A really subtle lexer bug

Started by Andrew Gierthalmost 8 years ago8 messageshackers

andrew@tao11.riddles.org.uk

almost 8 years ago

Currently in PG, the precedence of = and <> is supposed to be equal, and
the precedence of unary - is very high.

So, (true=1 between 1 and 1) parses as ((true)=(1 between 1 and 1)),
and (true=-1 between 1 and 1) parses as ((true)=((-1) between 1 and 1)).
All good so far.

(true<>-1 between 1 and 1) parses as ((true<>(-1)) between 1 and 1). ???

The fault here is in the lexer. The input "<>-" is being lexed as an Op
followed by '-' rather than as NOT_EQUAL followed by '-' because it
looks like a match for a multi-character operator, with the - being
thrown back into the input afterwards. So the precedence of <> gets
inflated to that of Op, which is higher than BETWEEN.

More seriously, this also breaks named arguments:

create function f(a integer) returns integer language sql
as $$ select a; $$;

select f(a => 1); -- works
select f(a => -1); -- works
select f(a =>-1); -- ERROR: column "a" does not exist

I guess the fix is to extend the existing special case code that checks
for one character left after removing trailing [+-] and also check for
the two-character ops "<>" ">=" "<=" "=>" "!=".

--
Andrew (irc:RhodiumToad)

Andrew Gierth

andrew@tao11.riddles.org.uk

almost 8 years ago

In reply to: Andrew Gierth (#1)

Re: A really subtle lexer bug

"Andrew" == Andrew Gierth <andrew@tao11.riddles.org.uk> writes:

Andrew> select f(a =>-1); -- ERROR: column "a" does not exist

Andrew> I guess the fix is to extend the existing special case code
Andrew> that checks for one character left after removing trailing [+-]
Andrew> and also check for the two-character ops "<>" ">=" "<=" "=>"
Andrew> "!=".

Patch attached.

This fixes two bugs: first the mis-lexing of two-char ops as mentioned
originally; second, the O(N^3) lexing time of strings of - or +
characters is reduced to O(N^2) (in practice it's better than O(N^2)

==================================================

Exercise details:
Using the thread on a subtle lexer bug, answer these briefly.
1. As what is the input "<>-" being lexed, according to the first message?
2. What error does "select f(a =>-1);" give?
3. To what does the attached patch reduce the O(N^3) lexing time of strings of - or + characters?

==================================================

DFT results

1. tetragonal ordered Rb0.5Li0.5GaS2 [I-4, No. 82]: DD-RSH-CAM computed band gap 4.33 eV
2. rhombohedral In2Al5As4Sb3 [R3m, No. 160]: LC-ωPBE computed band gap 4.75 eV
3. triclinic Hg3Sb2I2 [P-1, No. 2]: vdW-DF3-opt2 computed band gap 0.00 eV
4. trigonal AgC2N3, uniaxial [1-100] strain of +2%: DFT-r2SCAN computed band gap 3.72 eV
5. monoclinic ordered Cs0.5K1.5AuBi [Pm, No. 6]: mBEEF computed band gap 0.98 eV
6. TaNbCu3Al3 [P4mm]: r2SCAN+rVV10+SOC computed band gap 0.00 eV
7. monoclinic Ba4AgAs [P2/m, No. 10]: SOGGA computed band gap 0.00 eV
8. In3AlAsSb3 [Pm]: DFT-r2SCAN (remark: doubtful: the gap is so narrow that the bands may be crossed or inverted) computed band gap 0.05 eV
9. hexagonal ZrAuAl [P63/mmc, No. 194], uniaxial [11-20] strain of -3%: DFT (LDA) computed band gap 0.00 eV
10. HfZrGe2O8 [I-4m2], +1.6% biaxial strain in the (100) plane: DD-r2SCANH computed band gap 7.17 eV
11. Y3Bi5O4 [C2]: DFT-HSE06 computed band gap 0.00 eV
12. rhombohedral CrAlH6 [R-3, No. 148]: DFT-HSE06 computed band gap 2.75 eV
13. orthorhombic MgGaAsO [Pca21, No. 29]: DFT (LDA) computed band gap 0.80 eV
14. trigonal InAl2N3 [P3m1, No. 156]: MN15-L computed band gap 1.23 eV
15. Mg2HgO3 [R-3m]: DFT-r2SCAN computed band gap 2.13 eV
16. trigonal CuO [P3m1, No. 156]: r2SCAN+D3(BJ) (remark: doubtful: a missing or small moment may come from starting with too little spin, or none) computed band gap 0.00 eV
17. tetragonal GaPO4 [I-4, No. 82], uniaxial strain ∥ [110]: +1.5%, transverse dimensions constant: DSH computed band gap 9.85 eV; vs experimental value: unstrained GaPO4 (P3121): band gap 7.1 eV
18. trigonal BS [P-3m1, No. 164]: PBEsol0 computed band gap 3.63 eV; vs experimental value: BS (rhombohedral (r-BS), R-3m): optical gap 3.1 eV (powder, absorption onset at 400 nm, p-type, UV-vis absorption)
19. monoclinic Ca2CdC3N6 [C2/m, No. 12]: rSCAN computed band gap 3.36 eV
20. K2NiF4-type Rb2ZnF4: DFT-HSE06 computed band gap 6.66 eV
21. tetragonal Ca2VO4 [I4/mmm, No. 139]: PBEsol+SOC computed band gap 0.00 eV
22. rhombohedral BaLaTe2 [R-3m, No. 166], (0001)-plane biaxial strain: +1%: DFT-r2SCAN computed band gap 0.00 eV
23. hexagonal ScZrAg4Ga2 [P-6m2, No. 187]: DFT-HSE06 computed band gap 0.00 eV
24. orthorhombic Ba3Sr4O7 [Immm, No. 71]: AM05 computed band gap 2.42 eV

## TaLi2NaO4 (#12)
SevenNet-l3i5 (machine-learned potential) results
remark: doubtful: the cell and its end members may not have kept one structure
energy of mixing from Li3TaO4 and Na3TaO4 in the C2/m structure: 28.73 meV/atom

==================================================

Response below:
1. As an Op followed by '-'.
2. column "a" does not exist
3. O(N^2)